Grit, at its core, is not intensity: it is sustained alignment
Angela Duckworth’s definition still holds:
“Passion and perseverance for long-term goals.”
But what often gets missed is the long-term part; the quiet, repeated returning to something over time, especially when the outcome is uncertain and the motivation is no longer immediate.
“Grit is a marathon, not a sprint.”
This is not about short bursts of effort. Instead, it is about continuity.
Why this matters now is hard to ignore
We are living through prolonged uncertainty - socially, politically, environmentally - and there is no clear endpoint to orient ourselves toward.
In this kind of landscape, quick wins lose their relevance.
What begins to matter instead is:
The ability to stay engaged without guarantees
The willingness to continue without immediate reward
The discipline of returning, again and again, to what matters
Talent may open the door, but effort sustained over time is what allows anything meaningful to take shape.
But grit without purpose doesn’t hold
It is easy to mistake persistence for endurance alone, and to believe that grit is simply about pushing harder or lasting longer: it isn’t.

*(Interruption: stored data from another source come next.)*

First-principles data

formation of GeH2F(SiH3) and H2 from HF and SiH3(GeH3) in aqueous solution, in pure water, 1 M undissociated molecules, continuum solvation only by r2SCAN-D4/SMD//B3LYP-D4 (remark: checked against only a few measurements; the continuum hydrates HF too weakly) -> Gibbs free energy of reaction at 25 °C -29.1 kJ/mol
the aqueous reaction HCl + Y(OH)2(OYF2(H2O))(H2O) → YF2Cl(H2O) + Y(OH)3(H2O), undissociated molecules at 1 mol/L in pure water, no explicit solvent by ωB97M-V/C-PCM//B3LYP-D4 (remark: checked against only a few measurements) -> Gibbs free energy of reaction at 25 °C -23.8 kJ/mol
formation of SBr(GeH3) and GeH2Br(OH) from Br2 and S(GeH3)(GeH2OH) in aqueous solution, in pure water, 1 M undissociated molecules, continuum solvation only by LC-ωPBE-D3(BJ)/SMD//B3LYP-D4 (remark: checked against only a few measurements) -> Gibbs free energy of reaction at 25 °C -71.2 kJ/mol
process HF + Ta(O)(OH)2(NHTa(O)(OH)2) → Ta(O)(OH)2(NH2) + Ta(O)F(OH)2 in the aqueous phase, in pure water, 1 M undissociated molecules, continuum solvation only by r2SCAN-D4/SMD//B3LYP-D4 (remark: checked against only a few measurements; the continuum hydrates HF too weakly) -> Gibbs free energy of reaction at 25 °C -84.4 kJ/mol
aqueous reaction CH3C(O)OOH + SiF3(Si(SiH3)3) → CH3COOH + SiF3(OSi(SiH3)3), in pure water, 1 M undissociated molecules, continuum solvation only by r2SCAN-D4/SMD//B3LYP-D4 (remark: checked against only a few measurements) -> Gibbs free energy of reaction at 25 °C -482.8 kJ/mol
formation of H2O and GeF3(OSiH3) from H2O2 and GeF3(SiH3) in aqueous solution, in pure water, 1 M undissociated molecules, continuum solvation only by PBE0-D3(BJ)/SMD//B3LYP-D4 (remark: checked against only a few measurements) -> Gibbs free energy of reaction at 25 °C -384.4 kJ/mol
aqueous reaction H3PO4 + In(OH)2(OGa(OH)2(H2O))(H2O) → P(O)(OH)2(OIn(OH)2(H2O)) + Ga(OH)3(H2O), in pure water, 1 M undissociated molecules, continuum solvation only by ωB97M-V/SMD//B3LYP-D4 (remark: checked against only a few measurements) -> Gibbs free energy of reaction at 25 °C -10.4 kJ/mol, Eel(products) − Eel(reactants) -3.1 kJ/mol
formation of Si(OH)(GeH3)2(SiH3) and H2 from H2O and SiH(GeH3)2(SiH3) in aqueous solution, in pure water, 1 M undissociated molecules, continuum solvation only by r2SCAN-D4/SMD//B3LYP-D4 (remark: checked against only a few measurements) -> Gibbs free energy of reaction at 25 °C -42.1 kJ/mol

It is purpose that stabilizes perseverance.
Without a clear sense of why something matters, effort becomes depleting, but with purpose, that same effort becomes organizing. It gives direction to energy and it creates coherence over time.
And for parents this is not theoretical
Children do not learn grit from instruction; they learn it through observation, i.e. through the patterns we repeat, the ways we respond, and how we hold ourselves when things are difficult.
They are watching how we manage uncertainty far more closely than they are listening to what we say about it.
They see:
Whether we stay committed or withdraw
How we speak to ourselves under pressure
What we do when things don’t go as planned
And from that, they build their own understanding of what it means to persist.
Which brings us to a more difficult question
Not simply: “Are you resilient?” But:
What are you actually committed to over time?
What holds your attention when things feel unstable?
What allows you to return, rather than disengage?
Because grit, if it is going to last, requires self-support
There is a version of grit that looks like grinding: pushing through at all costs, ignoring limits, overriding signals...and that version doesn’t sustain.
The form that does is quieter and more deliberate. It involves:
Regulating rather than forcing
Recommitting rather than criticizing
Staying connected to purpose rather than reacting to pressure
Effort counts twice. Not just in building skill, but in shaping something that actually matters.
Bottom line
In a world that continues to feel unpredictable and, at times, unsteady, grit is less about how hard you push and more about how consistently you can return.
Return to your values. Return to your direction. Return to yourself.